Morimoto's demo was one of the highlights of the Taste of Toronto's weekend events.  It's not everyday that you see an Iron Chef in Toronto showing you how to prep a whole Tuna.  If you are a queasy type of person that wasn't the demo for you but I guess all of the people in attendance were pretty serious food people and everyone was enthralled in the process.

After he broke it all down into different parts he cut a few slices for sushi and showed the proper way to add wasabi and how to dip the sushi on the fish side into the soy sauce and never mixing the wasabi or ginger into the soy sauce.  As Morimoto stated the Sushi chef adds different amounts of wasabi depending on the fattiness of the fish and if done properly there is no need to add extra wasabi.  The only time you would add wasabi is if you are getting sashimi.

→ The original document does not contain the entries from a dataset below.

Computed values

- a-InGaZnO4 (cooling rate 3 K/ps), In atom (bonded to 5 O at 2.06 to 2.34 Å), defect-free, melt-quenched sample 5: r²SCAN with semicore states (remark: such values missed their lab check, which had only other elements; a learned potential made the glass) C_Q(¹¹⁵In) 420 MHz
- heavily doped InGaZnO4 (R3m) in which 3.1×10²¹ fluorine atoms per cm³ replace 6.25% of the oxygen atoms, crystal with Ga and Zn in separate layers, periodic array of neutral dopants, site beside 1 Ga and 3 Zn, at the undoped r2SCAN lattice, site symmetry 3m, no spin-orbit coupling: TASK on r²SCAN geometries (remark: not checked against measurements; another form is close in energy, and other methods may prefer it) root-mean-square matrix element for electron scattering by dopants, multiplied by the cell volume, at wavevector transfer 1.12 Å⁻¹ and 2.69 eV from the band edge 33 eV Å³
- amorphous In-Ga-Zn oxide (In:Ga:Zn = 5:1:3), Zn atom (neighbours O at 1.91, 1.97, 2.01 and 2.07 Å; nearest metal Zn at 3.07 Å), defect-free, quenched sample 4: HSE06 ΔSCF on r²SCAN geometries (remark: not checked against measurements; a learned potential made the glass) ΔBE(Zn 2p) relative to the Zn mean in the defect-free film -0.25 eV
- gas-phase ligand exchange ScCp2Cl + AlH3 → ScHCp2 + AlH2Cl: collision-limit rate theory on r²SCAN-D4//ωB97X-D3(BJ) (remark: not checked against measurements; no saddle was found, and the real rate may be far lower; the pair may be trapped as a complex) decadic logarithm of an upper limit on the reaction rate constant in cm³ per molecule per second at 100 °C in the high-pressure limit -16.5, decadic logarithm of an upper limit on the reaction rate constant in cm³ per molecule per second at 200 °C in the high-pressure limit -14.8, decadic logarithm of an upper limit on the reaction rate constant in cm³ per molecule per second at 300 °C in the high-pressure limit -13.7, decadic logarithm of an upper limit on the reaction rate constant in cm³ per molecule per second at 400 °C in the high-pressure limit -12.9
- Mo(NH2)(PF3)* → Mo(NH)(PF3)* + H* on the Mo/N-terminated β-Mo2N(001) surface: rev-vdW-DF2 (remark: this method missed its lab check) activation energy from the adsorbed reactant 1.14 eV
- nonpolar Pbcn phase of HfO2 with 12.5% cation-site Al and 6.25% anion-site F substitution, unstressed, disorder represented by a single Hf28Al4O60F4 quasirandom cell: r²SCAN+rVV10 effective CN of F 2.0, average length of bonds to F 2.066 Å
- reaction AlH2(EtCp)* → AlH2* + (EtCp)* on Al-terminated RuAl(100): RPBE//rev-vdW-DF2 (remark: this method puts whole depositions too far uphill) ΔE_rxn (species adsorbed separately) 0.17 eV
- cubic diindium trioxide, oxygen interstitial neighboring an oxygen interstitial (O_i–O_i), charge +1, spin 1/2, about C1 symmetry, nucleus: In with 5 O at 2.06 to 2.20 Å, 3.02 Å from the atom with the most spin: DD-PBE0 on HSE06 geometries e²Qq/h of ¹¹⁵In 202 MHz, Voronoi atomic spin population ρ 0.002 electrons
- the gas-phase dissociation SiH(NSi2H6)⁻ → Si(NSi2H6) + H⁻: ωB97M-V//ωB97X-D3(BJ) (remark: not checked against measurements) ΔE_diss(0 K) 3.20 eV
- gas-phase dissociative electron attachment e⁻ + SbH2(OEt) → SbH(OEt)⁻ + H: CCSD(T)//ωB97X-D3(BJ) (remark: not checked against measurements) 0 K thermochemical limit for the reaction 1.48 eV
- scission of the Si–N bond in a corner Si(NH2)-NH moiety of the Si4(NH)6 cage, a molecular model of silicon nitride with H substituents at the remaining corners, by aqueous HF2⁻, associative attack at 1 molar etchant, with 3 more water molecules included explicitly: ωB97M-V/SMD//B3LYP-D4 (remark: this method missed its lab check; the change with temperature is unreliable; ωB97M-V's Si-N barriers are far below those from measured etch rates) effective activation Gibbs energy at 80 °C (maximum rise above the lowest preceding minimum, reactants included) 50.0 kJ mol⁻¹, log10 k (Eyring, per bond, k in s⁻¹, 80 °C, 1 M etchant) 5.5
- amorphous indium gallium zinc oxide with an atomic ratio of In:Ga:Zn = 1:3:6, Zn atom (bonded to 4 O; 3.02 Å from the defect) at interstitial H (charge -1; as H on metal; nearest metals Zn at 1.6 Å, Zn at 1.7 Å, Zn at 2.7 Å, Zn at 3.0 Å and Zn at 3.0 Å): LAK on r²SCAN geometries (remark: such values missed their lab check; a learned potential made the glass; usually not the lowest form at this charge; the sign means little, as η is near 1) ⁶⁷Zn quadrupole coupling C_Q (eQV_zz/h) -27.1 MHz
- polar o-Hf0.5Zr0.5O2 with 6.25% of the cations replaced by Y and 1.56% of the O sites left vacant as compensation, (111) film, ε_xx = ε_yy = +1%, single SQS cell (Hf15Zr15Y2O63), lowest unconstrained switching pathway found, 32 f.u. switched: HSE06 on r²SCAN+rVV10 geometries (remark: not checked against measurements) polarization switching barrier 32.2 meV per formula unit
- alpha-quartz SiO2 (space group P3221), B on Si's site next to a vacancy of O, net spin 0 μB at charge +1 and 1 μB at charge 0, in a metastable form at charge +1: HSE06 (remark: such energies were too low in their lab check) vertical PL energy, conduction band electron captured by the defect at q = +1 1.31 eV, E_abs for electron photoemission to the conduction band from q = 0 (vertical) 6.38 eV, photon energy of vertical emission on hole capture at charge 0, if radiative 1.44 eV, E_abs for hole photoemission to the valence band from q = +1 (vertical) 6.51 eV
- the 180° domain wall on (010) in polar orthorhombic (Pca21) ZrO2, with the tetragonal pattern reversed and the polar layers shifted by half a cell, strained across the polar axis by +1.5% along a and 0% along b: r²SCAN+rVV10 (remark: not checked against measurements) domain wall energy 266.4 mJ/m², wall-migration barrier for the entire wall advancing one step, each O staying in its own cation tetrahedron 530.9 mJ/m², polarisation jump ΔP across the wall, oxygen not leaving its cation tetrahedron 101.4 μC/cm2, expansion perpendicular to the domain wall 5 pm
- c-elemental silicon, oxygen interstitial defect neighboring a lattice vacancy (O_i–V_Si), net spin moment: 1 μB for charge +1, 0 μB for charge 0: r²SCAN + one-dimensional multiphonon theory with HSE06 coupling (remark: a lower electronic state was found; one charge would lose its carrier to a band; such values missed their lab check badly, and real capture can be far faster) hole capture cross section by direct multiphonon emission at room temperature for the defect in charge state 0 7.9e-18 cm²
- gas-phase dissociative ionization e⁻ + SnMeI → SnMe⁺ + I + 2 e⁻: PBE0-D3(BJ)//ωB97X-D3(BJ) (remark: not checked against measurements) 0 K thermochemical limit for the reaction 9.63 eV
- IrAl (space group No. 221), freestanding (110) thin film (t = 0.64 nm), 3 atomic planes, ordered array of 7.9 F adatoms per nm² on the upper surface, at 300 K, current flow in the [001] direction: RPBE on rescaled r²SCAN geometries (remark: not checked against measurements) ballistic conductance per width G/W at -0.2 eV relative to the Fermi level 6.65 G₀/nm, ballistic conductance per width G/W at -0.1 eV relative to the Fermi level 7.08 G₀/nm, ballistic conductance per width G/W at +0.1 eV relative to the Fermi level 6.42 G₀/nm, ballistic conductance per width G/W at +0.2 eV relative to the Fermi level 6.22 G₀/nm
- (110) face of rhodium with one antimony atom incorporated substitutionally in its first atomic layer: r²SCAN+rVV10 on rescaled rev-vdW-DF2 geometries (remark: the same calculation in rev-vdW-DF2 missed its lab check on pure metals) ΔE_sub (Sb from SbH3(g) − 3/2 H2(g), Rh to Rh(s)) -4.07 eV, segregation energy ΔE_seg referenced to a like site 5.2 Å beneath the surface (negative values favour this site) -2.19 eV
- Pd16S7 (space group No. 217), DFT-r2SCAN optimised crystal structure: r²SCAN + Boltzmann transport with a constant relaxation time (remark: this method missed its lab check on Hall coefficients for a constant mean free path) ordinary R_H at 295 K (low-field limit, negative if electron-like) 13.2 ×10⁻¹⁰ m³/C
- La-for-Pt substitution in a freestanding 1T-phase PtSe2 monolayer: rev-vdW-DF2 (remark: a lower bound, as the guest's own compounds aren't counted; not checked against measurements) formation energy when neutral (Pt-rich, with La from double-hcp La) -2.65 eV, formation energy when neutral (Se-rich, with La from double-hcp La) -3.53 eV
- pentamolybdenum trisilicide (Mo5Si3) (space group No. 140), molybdenum–silicon divacancy: r²SCAN + transition-state theory with r²SCAN vibrations (remark: this method missed its lab check on diffusion in compounds; a lower path may exist) lg D of the migrating defect in the [001] direction (c axis), D in cm² s⁻¹, 300 °C -18.9
- SiGe (F-43m) with Sb on 6.25% of the Ge sites (1.5×10²¹ cm⁻³), ordered alloy, periodic array of neutral dopants, at the undoped r2SCAN lattice, no spin-orbit coupling: LAK on r²SCAN geometries (remark: the same calculation in HSE06 missed its lab check; the sampled k-points may miss some valleys) m*_opt (undoped host + jellium, same electron concentration) 0.406 m0, bare plasma frequency ω_p of the dopant-free host with equally many electrons in jellium 2.23 eV
- atomic Sc adsorbed on Al/Sc-terminated Al3Sc(111) precovered with 12.1 N per nm², 1.16 nm² cell: rev-vdW-DF2 (remark: this method missed its lab check on clean surfaces; the surface itself rearranges; the layer rearranges into a higher form than its reference, and a lower one may exist; the layer has a lower arrangement that the search missed; may include a further rebuilding of the surface) formation energy relative to Sc(s) -2.08 eV, coverage-induced change in adsorption energy from the clean surface (positive if weaker) -2.51 eV
- the aqueous cleavage of the Si-N bond of Si(NH2)2(OH)-NHSiH3 (a cluster model of silicon nitride) by water (helped by NH4⁺), 3 further explicit waters, etchant at 1 mol/L, associative path: ωB97M-V/SMD//B3LYP-D4 (remark: this method missed its lab check) electronic energy of the reactant complex relative to the isolated reactants -42.8 kJ mol⁻¹, ΔE_el(separated reactants → TS1, Si–O formation + H transfer) -13.9 kJ mol⁻¹, first-intermediate (adduct) electronic energy relative to the free reactants -85.6 kJ mol⁻¹, ΔE(TS2, H transfer) relative to separated reactants -42.3 kJ mol⁻¹, electronic energy of the second intermediate (adduct) relative to the isolated reactants -73.9 kJ mol⁻¹, electronic energy ΔE of the third TS (transfer of H) measured from the isolated reactants -58.4 kJ mol⁻¹
- amorphous In-Ga-Zn oxide (In:Ga:Zn = 2:2:1), O atom (of a hydroxyl; neighbours Zn at 1.99 Å (which has 4 O), In at 2.17 Å (5 O), In at 2.59 Å (6 O); H at 1.010 Å; 1.01 Å from the defect) at interstitial H (charge +1; as a hydroxyl; nearest metals Zn at 2.4 Å, In at 2.6 Å, In at 2.7 Å, Zn at 2.8 Å and Ga at 2.9 Å), 1 eV broadening, energy scale calibrated to ZnO's measured peak: LAK with a full core hole on r²SCAN geometries (remark: such values missed their lab check; a learned potential made the glass) E_onset (O K-edge, σ = 0.25 Mb) 532.74 eV, center of mass of the O K-edge XAS spectrum between 528 and 548 eV 539.43 eV, oxygen K-edge absorption peak energy (1st of 3 peaks) 534.3 eV, O K-edge absorption peak energy (2nd of 3 peaks) 539.3 eV, E_peak (O K-edge absorption, peak 3 of 3) 543.8 eV
- alpha-germanium, bismuth-vacancy complex (V_Ge–Bi_Ge), net spin moment: 2 μB for charge -1, 1 μB for charge -2: r2SCAN (remark: the spin is unsure; depends on the cell's size; such values missed their lab check) reorganization energy in charge state -1, from the optimized geometry of charge state -2 0.02 eV, S (q = -1, from the q = -2 geometry) 4.0, accepting-mode phonon energy ħΩ for charge state -1, along the -1/-2 configuration coordinate 5 meV, reorganization energy in charge state -2, from the optimized geometry of charge state -1 0.03 eV, S (q = -2, from the q = -1 geometry) 4.4, accepting-mode phonon energy ħΩ for charge state -2, along the -1/-2 configuration coordinate 6 meV
- gas-phase dissociation AlBr3(NCMe)⁺ → AlBr2(NCMe) + Br⁺, NCMe: acetonitrile: ωB97M-V//ωB97X-D3(BJ) (remark: not checked against measurements) ΔE_diss(0 K) 7.16 eV
- O(2×1)/Mo(110) with threefold-hollow adsorption at θ_O = 0.5, surface Mo atom (bonded to O and 9 Mo, and to N and 2 F of the adsorbate; 0.9 Å below the adsorbate-free surface's top heavy atom) beside reacted NF3 (split into N (on Mo) and 3 × F (on Mo)), adsorbate coverage of 0.89 per nm²: PBEsol ΔSCF on r²SCAN+rVV10 geometries (remark: its lab check passed, but had no case like this; other products may be lower) Mo 3d5/2 core-level binding energy (CLBE, Fermi-level reference, aligned to one measured peak) 228.59 eV, Mo 3d5/2 binding energy shift relative to the substrate peak 0.69 eV
- amorphous HfO2 film surface carrying 6.7 fluorine atoms per nm², ligand transfer F* + Ga(NMe2)3 → NMe2* + GaF(NMe2)2, which hands NMe2 to a top Hf atom (originally bonded to 5 F and 1 O), 1.19 nm^2 surface supercell: transition-state theory on ωB97M-V//r²SCAN+rVV10 (remark: r2SCAN+rVV10 missed its lab check on barriers; a higher saddle may lie on the way; a lower path may exist; one patch of a glass that a learned potential made; the products lie above the transition state; the surface is metastable, as it has a lower form) log10 of the rate coefficient in s⁻¹ for crossing the activation barrier from the adsorbed state, 150 °C -9.7, log10 of the rate coefficient in s⁻¹ for crossing the activation barrier from the adsorbed state, 250 °C -5.3, log10 of the rate coefficient in s⁻¹ for crossing the activation barrier from the adsorbed state, 350 °C -2.3
- gaseous PtH(SiH3)(PF3)3: ωB97X-D3(BJ) dipole moment 0.55 D
- zircon-type hafnium(IV) silicate, vacancy on the oxygen sublattice neighboring oxygen-site nitrogen (V_O–N_O), charge +2, spin 1/2, about Cs symmetry, nucleus: Hf with 6 O at 2.04 to 2.32 Å and 1 N at 2.20 Å, 2.2 Å from the atom with the most spin: DD-PBE0 on HSE06 geometries Voronoi atomic spin population ρ -0.007 electrons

Computed values

Formula, Space group, Functional, Density of states within about 0.2 eV of the Fermi level [states/eV per atom]
ReVS3Se, "P3m1, no. 156", SCAN+rVV10, 0.847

- Ba2GaTaO6 [P4/mmm]: TPSS (remark: doubtful) directional harmonic mean hole mass ⟨1/mh*⟩⁻¹ 1.383 m0
- MnCo7 [Pmm2]: DFT-PBE (remark: doubtful) computed band gap 0.00 eV
- LiSr2CBr [P4/mmm]: PET-OMAD-S (machine-learned potential) arithmetic mean of the Voigt and Reuss shear moduli 26.01 GPa, Hill-averaged Young's modulus 60.93 GPa
- Ag5CuGaSn [Pmm2], at 7.5 gigapascals: DFT-PBEsol DOS within ~0.2 eV of EF 0.268 states/eV per atom
- zirconium diselenide, isolated sheet: PBE+rVV10L ionization potential 5.63 eV
- HfZr2NbO8 [C222]: SevenNet-0 (machine-learned potential) volume per atom 14.4 Å^3/atom
- ScCu2InO4 [P-3m1], (0001) in-plane biaxial strain of -3%, no out-of-plane cell relaxation: DFT-PBE me* 0.49 m0
- PtCuCo [F-43m]: DFT-PBEsol ΔEf 0.52 eV/atom
- MgMnGe [P4/nmm]: DFT-PBE net spin moment 0.69 μB/atom
- ZrTi2VSi4 [Pmmm], at 3 gigapascals: DFT-r2SCAN volume per atom 14.6 Å^3/atom
- AgCNS [P63mc]: DFT-PBEsol ΔEf 0.26 eV/atom; vs experimental value: AgCNS (thiocyanate, C2/c): formation enthalpy = 21 kcal/mol (298 K)
- Li5AgO2S [P4/mmm], -0.75% uniaxial strain along [100]: optB88-vdW volume per atom 13.5 Å^3/atom
- SrCaSTe [R3m]: DFT-PBE lattice constant a 4.384 Å, length of lattice vector c 21.72 Å, crystallographic density Dx 3.960 g/cm^3, average nearest-neighbor distance ⟨dNN⟩ 3.038 Å, shortest bond length from S to its first coordination sphere 2.975 Å, longest center-to-vertex distance in the S coordination polyhedron 3.053 Å
- cubic PbHfO3 [Pm-3m], started as Pm-3m: rSCAN (remark: doubtful: it includes the strain energy of another functional's geometry) ΔEf -2.86 eV/atom
- CuSbCl4 [P2/m]: DFT (LDA) (remark: doubtful) static k value 32.0
- Ta3Nb3CN5 [Cm], +1.6% isotropic strain within the (001) plane: DFT-PBE computed band gap 0.00 eV
- Hg4SeTe3 [P-43m]: DFT-PBE polycrystalline longitudinal elastic wave velocity vl 2.653 km/s, polycrystalline transverse sound velocity 1.291 km/s, Debye characteristic temperature from elastic data 131.6 K
- GeSi8C [Imm2]: GFN1-xTB (tight binding) volume per atom 19.6 Å^3/atom
- Li3Bi [P63/mmc], -2.4% uniaxial strain along [0001], other dimensions held: DFT-PBE (remark: doubtful) average high-frequency dielectric constant 10.10, long-wavelength refractive index n∞ averaged over polarisation directions 3.179
- Cu2InAlO4 [C2/m]: MACE-MPA-0+D3(BJ) (machine-learned potential) ΔEf -1.69 eV/atom
- In3GaN3As [Amm2]: PET-OMAD-S (machine-learned potential) volume per atom 17.1 Å^3/atom
- CuCNTe [R3m]: DFT-PBEsol bulk modulus B 42 GPa
- MgZn2O3 [P63mc]: DFT-PBEsol total energy minus that of the P3m1 configuration in which 33% of pairs are unlike 0.311 meV atom⁻¹
- NbTaSe2Te2 [P-6m2]: DFT-PBE DOS within ~0.2 eV of EF 1.004 states/eV per atom
- NiCuAl2 [Imm2], uniaxial strain ∥ [001]: +1%, transverse dimensions constant: PW91 computed band gap 0.00 eV
- Sc3AlO6 [Cm], at 4 GPa: DFT (LDA) computed band gap 4.12 eV
- Mo7Rh3 [P3m1]: DFT-PBE DOS within ~0.2 eV of EF 1.067 states/eV per atom
- CoAgAl2 [P4/mmm]: DFT (LDA) ΔEf -0.40 eV/atom
- HfTiZr2O8 [C222]: MACE-MPA-0 (machine-learned potential) ΔEf -3.47 eV/atom
- 2H-ScCuO2 [P63/mmc], -1.2% isotropic strain within the (10-10) plane: DFT-r2SCAN strain energy 4.029 meV atom⁻¹, avg. in-plane stress (+ = tension) -4.296 GPa
- Ba2YPaO6 [Fm-3m], at 10 GPa: DFT-PBEsol (remark: doubtful) directional harmonic mean hole mass ⟨1/mh*⟩⁻¹ 0.929 m0
- SbAlP2 [R3m]: DFT-PBEsol (remark: doubtful) DOS within ~0.2 eV of EF 0.153 states/eV per atom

At the Taste of Toronto I tried both of Morimoto's dishes.  One was a Uni Udon Carbonara, this was the first time I have ever had Uni and it was pretty interesting.  This dish was kind of like a slightly fishy tasting Carbonara because of the Uni.


The other dish I tried was the Toro Tuna roll which was tiny but it tasted amazing.  It was a pretty expensive bite but when you consider that the whole Tuna that Morimoto broke down is worth $3200 you can understand the expense of fresh Tuna dishes.

I got a chance to get up close and personal with him when he was at the Morimoto booth signing some postcards and was very gracious and took photos with a few people.  For me he pushed his face right up to my cell phone camera for a fun photo.  It was hard to get a good focus on him as he was moving so fast but it was a fun moment.


I hope I get a chance to go to his new restaurant when it opens but in the meantime at least I had a chance to sample a couple of his dishes at the Taste of Toronto and see how funny he is in real life.

He comes across as quiet and serious on the Iron Chef show but while in Toronto he seemed to let loose and have lot's of fun with the people at the Taste.  He was only in town for the one day so I hope he comes back to play again soon.